Please read the message about the first picture of a black hole and state what, according to its reply to John Clark, a wave is besides energy.

:: PASSAGE ::

- - - -

[ExI] First Picture of a Black Hole!
Stuart LaForge
avant at sollegro.com
Fri Apr 19 04:05:55 UTC 2019
John Clark wrote:
> With any sort of wave the longer the wavelength the less energy it
> contains, and you're talking about a wave almost as large as the observable
> universe.
Yes, that is exactly why it is the fundamental frequency of our causal
space, because I could not think of a larger wave that could fit in
our causal cell. And yes, it is extremely low energy wave but that is
why it is the lowest possible energy state within our space-time i.e.
the n=0 quantum ground state. The important thing is that it is not
zero.
Also consider that a wave is more than just energy, it is also quantum
information. The energy is like a place holder for the information.

- - - -

:: SUPPLIED DATA ::
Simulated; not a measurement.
{"step": "CHCHCHCHC* → CHCHCHC* + CH*", "face": "TiSi(210)", "about": "Part of a network of reactions for the thermal atomic layer deposition of TiSi on itself. The slab was cut from the crystal at rev-vdW-DF2's lattice (a = 6.520, b = 3.632, c = 4.994 Å), and is 8.2 Å thick, with its lowest 56% of atoms held and Si outermost. In rev-vdW-DF2 it had the lowest surface energy of 38 endings of 9 low-index faces that aren't polar, each in its smallest cell, at chemical potentials midway between those of the film's equilibria with its two neighbouring solids. In rev-vdW-DF2's tests of this slab with Cl, CO and an adatom, a finer k-mesh than the energies' moved an energy of adsorption by up to 0.005 eV (0.3%), a wider cell (where the site was the same) by 0.006 eV (0.4%), and more held layers by 0.03 eV (1.6%), where the percentages are of those energies' mean size.", "method": "Plane-wave PAW DFT in our DFT code. rev-vdW-DF2 made the structures and vibrations, from starts that learned potentials proposed, and r²SCAN+rVV10, optB88-vdW and RPBE are single points on those structures. optB88-vdW is close kin to rev-vdW-DF2, so their agreement shows little, and RPBE has no dispersion, so it binds large fragments too weakly. A star marks what is adsorbed. Each fragment is alone in its cell on a clean face, where a film that grows is crowded and rough. Energies are electronic, with no zero-point energy unless they say so. The slab is Ti32Si32, with its lowest 36 atoms held, in a cell of 0.97 nm² by 25 Å, with a dipole correction. Its k-mesh is 2×2 shifted for structures and 3×3 shifted for energies, which are extrapolated from a Gaussian smearing of 0.2 eV. Each energy had a search for lower electronic states. rev-vdW-DF2's also tested for a magnet, and the other methods have spin only where it found one. Reactants and products are each at their lowest found, and apart, from runs that aren't among those timed here. Atoms count as bonded within 1.22 times the sum of their covalent radii plus 0.1 Å, and hollows of different stacking aren't told apart.", "search": "The learned potential PET-MAD began 18 scans and 40 guesses with the bonds half made, and refined the lowest, which it also tried at 24 other places. Another learned potential climbed from 32 copies of the lowest tops. DFT tried 1 of the lowest paths, and a lower one may exist. Moves between sites and conformers are taken to be faster than the step. One calculator jumped between all these structures, which is the likely cause of any warning on its trajectory's energy.", "known_errors": ["Against 15 barriers of small molecules on Ru, Rh, Ir and NiAl, derived from measurements (three are those of functionals that match molecular beams, one of them RPBE), the mean absolute error was 0.41 eV (46% of the mean size) in rev-vdW-DF2, 0.50 (55%) in r²SCAN+rVV10, 0.35 (39%) in optB88-vdW and 0.16 (18%) in RPBE. On average rev-vdW-DF2 put the 7 from the gas 0.56 eV (77%) too low, the 5 splittings on the surface 0.29 eV (31%) too low and the 3 recombinations 0.28 eV (22%) too high. In rev-vdW-DF2, 29 differences between them of over 0.2 eV (0.87 on average) were 58% off, and 86% had the right sign. So rev-vdW-DF2 missed our pass mark (0.2 eV and 25%, with differences under 50% off and 85% right in sign). RPBE met it. Trends between faces are barely tested. No measured case had a halogen, a precursor or a large ligand, or was on Mo or a silicide.", "A random 162 steps were searched again on PET-MAD alone, about three times as hard and from another seed. In rev-vdW-DF2 its top was over 0.1 eV lower (about 14% of a typical barrier) in 24, and that much higher in 11. Only 10 of the lower ones were converged saddles that lead to the products, and those were at most 0.5 eV lower.", "As a test of the program alone, VASP made r²SCAN+rVV10 single points on the same structures for 83 steps of smaller fragments without spin. Its barriers differed from our DFT code's by a mean 0.003 eV (0.5% of their mean size), and by at most 0.01."], "outcome": "The top is a saddle that was converged on DFT's forces, with a negative curvature along its mode. DFT relaxations from its two sides gave the structures before and after it.", "top_above_the_reactants_eV": {"rev-vdW-DF2": 1.21, "r²SCAN+rVV10": 1.23, "optB88-vdW": 1.23, "RPBE": 1.28, "range": "0.07 eV, 6% of their mean size (0.02 eV without RPBE)"}, "reaction_energy_eV": {"rev-vdW-DF2": 0.0, "r²SCAN+rVV10": -0.05, "optB88-vdW": 0.01, "RPBE": 0.06, "range": "0.11 eV, of values near zero (0.06 eV without RPBE)", "signs": "differ"}, "rates": {"about": "By transition-state theory, at kT/h over the highest in free energy of the top and the two sides, with no tunnelling, diffusion or count of equivalent paths. Where two fragments meet, a constant is per site, and is to be multiplied by both coverages. The adsorbate's atoms vibrate harmonically on a rigid slab, with imaginary modes and those under 50 cm⁻¹ raised to that, which understates the entropy of what is loosely bound.", "°C": [200, 300, 400], "forward": {"rev-vdW-DF2_zero_point_change_to_the_top_eV": -0.1, "rev-vdW-DF2_prefactor_over_the_top_at_300_°C_per_s": "8.5e+12", "log10_rate_constant_per_s": {"rev-vdW-DF2": [1.0, 3.2, 4.7], "r²SCAN+rVV10": [0.8, 2.9, 4.5], "optB88-vdW": [0.8, 2.9, 4.5], "RPBE": [0.3, 2.5, 4.1], "range": [0.7, 0.7, 0.6], "range_without_RPBE": [0.2, 0.3, 0.2]}}, "backward": {"rev-vdW-DF2_zero_point_change_to_the_top_eV": -0.02, "rev-vdW-DF2_prefactor_over_the_top_at_300_°C_per_s": "6.4e+12", "log10_rate_constant_per_s": {"rev-vdW-DF2": [0.1, 2.4, 3.9], "r²SCAN+rVV10": [-0.7, 1.7, 3.4], "optB88-vdW": [0.0, 2.2, 3.8], "RPBE": [0.0, 2.3, 3.9], "range": [0.8, 0.7, 0.5], "range_without_RPBE": [0.8, 0.7, 0.5]}}}, "in_rev-vdW-DF2": {"apart": {"CHCHCHCHC*": "C to 1 Si and 2 Ti (×2); C to 1 Ti (×2)", "CH*": "C to 1 Si and 2 Ti", "CHCHCHC*": "C to 2 Si and 2 Ti; C to 1 Ti (×2); C to 1 Si and 2 Ti"}, "along_the_path": {"before": {"eV_against_the_top_on_the_structures_mesh": -1.03, "parting_C6–C8_Å": 1.43, "bonded": "C to 1 Si and 2 Ti (×2); C to 1 Ti (×3); H to 1 Ti"}, "top": {"eV_against_the_top_on_the_structures_mesh": 0.0, "parting_C6–C8_Å": 2.21, "bonded": "C to 1 Si and 2 Ti (×3); C to 1 Ti (×2)"}, "after": {"eV_against_the_top_on_the_structures_mesh": -0.04, "parting_C6–C8_Å": 2.56, "bonded": "C to 1 Si and 2 Ti (×2); C to 1 Ti (×2); C to 2 Ti"}}, "at_the_top": {"bonds_to_the_slab_Å": {"C1–Si(s)": [1.88], "C1–Ti(s)": [2.05, 2.25], "C2–Ti(s)": [2.32], "C4–Ti(s)": [2.35], "C6–Ti(s)": [2.11, 2.27], "C6–Si(s)": [2.37], "C8–Si(s)": [1.85], "C8–Ti(s)": [2.03, 2.43]}, "own_bonds_Å": {"C1–C2": 1.41, "C2–H3": 1.1, "C2–C4": 1.42, "C4–H5": 1.09, "C4–C6": 1.42, "C6–H7": 1.12, "C8–H9": 1.09}, "bader_charge_e": -3.19, "bader_charges_e": {"C1": -1.27, "C2": -0.1, "H3": 0.05, "C4": -0.11, "H5": 0.05, "C6": -0.58, "H7": 0.04, "C8": -1.33, "H9": 0.07}, "work_function_eV": {"clean": 4.59, "with_it": 4.23}, "d_band_centre_of_the_bonded_atoms_when_clean_eV": 1.05, "largest_move_of_a_slab_atom_Å": 0.21, "wavenumbers_cm-1": "254i 200 225 240 314 362 399 417 504 530 570 653 725 757 771 823 867 1007 1089 1175 1220 1360 1378 2744 3028 3051 3058", "structure_Å": "C1 0.00 0.00 0.78; C2 -0.51 -0.84 1.78; H3 -1.37 -0.55 2.40; C4 0.03 -2.15 1.94; H5 -0.34 -2.81 2.73; C6 1.04 -2.60 1.05; H7 1.52 -3.58 1.33; C8 2.92 -1.45 1.00; H9 2.97 -1.56 2.08; Ti(s) -0.06 1.35 -0.76; Ti(s) -0.64 -1.87 -0.30; Si(s) 1.63 -0.56 0.02; Ti(s) 2.18 -3.07 -0.66; Ti(s) 4.24 -0.72 -0.37"}}, "doubts": ["Some of these results are doubtful; see the notes after them."], "notes_on_the_results": {"doubts": ["The minimum just after the top is shallow, and lies 1.16 eV above the products apart. The way on from there wasn't followed, so the barrier may be too low."]}, "run_times": ["a search for a fragment's poses with the learned potential PET-MAD (73 atoms): 417 s on 16 vCPUs (AMD EPYC).", "a search for a step's saddles with the learned potential PET-MAD (73 atoms): 336 s on 16 vCPUs (AMD EPYC).", "rev-vdW-DF2 search for a saddle and its ends in our DFT code, with the learned potential PET-MAD choosing the steps (73 atoms): 566 s on 16 vCPUs (AMD EPYC).", "rev-vdW-DF2 relaxation of a slab in our DFT code (64 atoms): 52 s on 16 vCPUs (Intel Xeon).", "rev-vdW-DF2 single point on a slab in our DFT code, with a search for lower electronic states, 3 runs (64 to 73 atoms): 60 to 240 s each on 16 vCPUs (AMD EPYC, Intel Xeon).", "r²SCAN+rVV10 single point on a slab in our DFT code, with a search for lower electronic states, 2 runs (64 to 73 atoms): 153 to 346 s each on 16 vCPUs (Intel Xeon).", "optB88-vdW single point on a slab in our DFT code, with a search for lower electronic states, 2 runs (64 to 73 atoms): 68 to 72 s each on 16 vCPUs (AMD EPYC, Intel Xeon).", "RPBE single point on a slab in our DFT code, with a search for lower electronic states, 2 runs (64 to 73 atoms): 32 to 34 s each on 16 vCPUs (Intel Xeon).", "searches for saddles and their ends with a learned potential, and not DFT (73 atoms): 18 s on one shared H100.", "rev-vdW-DF2 force constants of an adsorbate by finite differences in our DFT code, 2 runs (73 atoms): 308 to 608 s each on 16 vCPUs (Intel Xeon)."]}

- - - -

:: RESPONSE FOR THIS EXERCISE ::
Quantum information.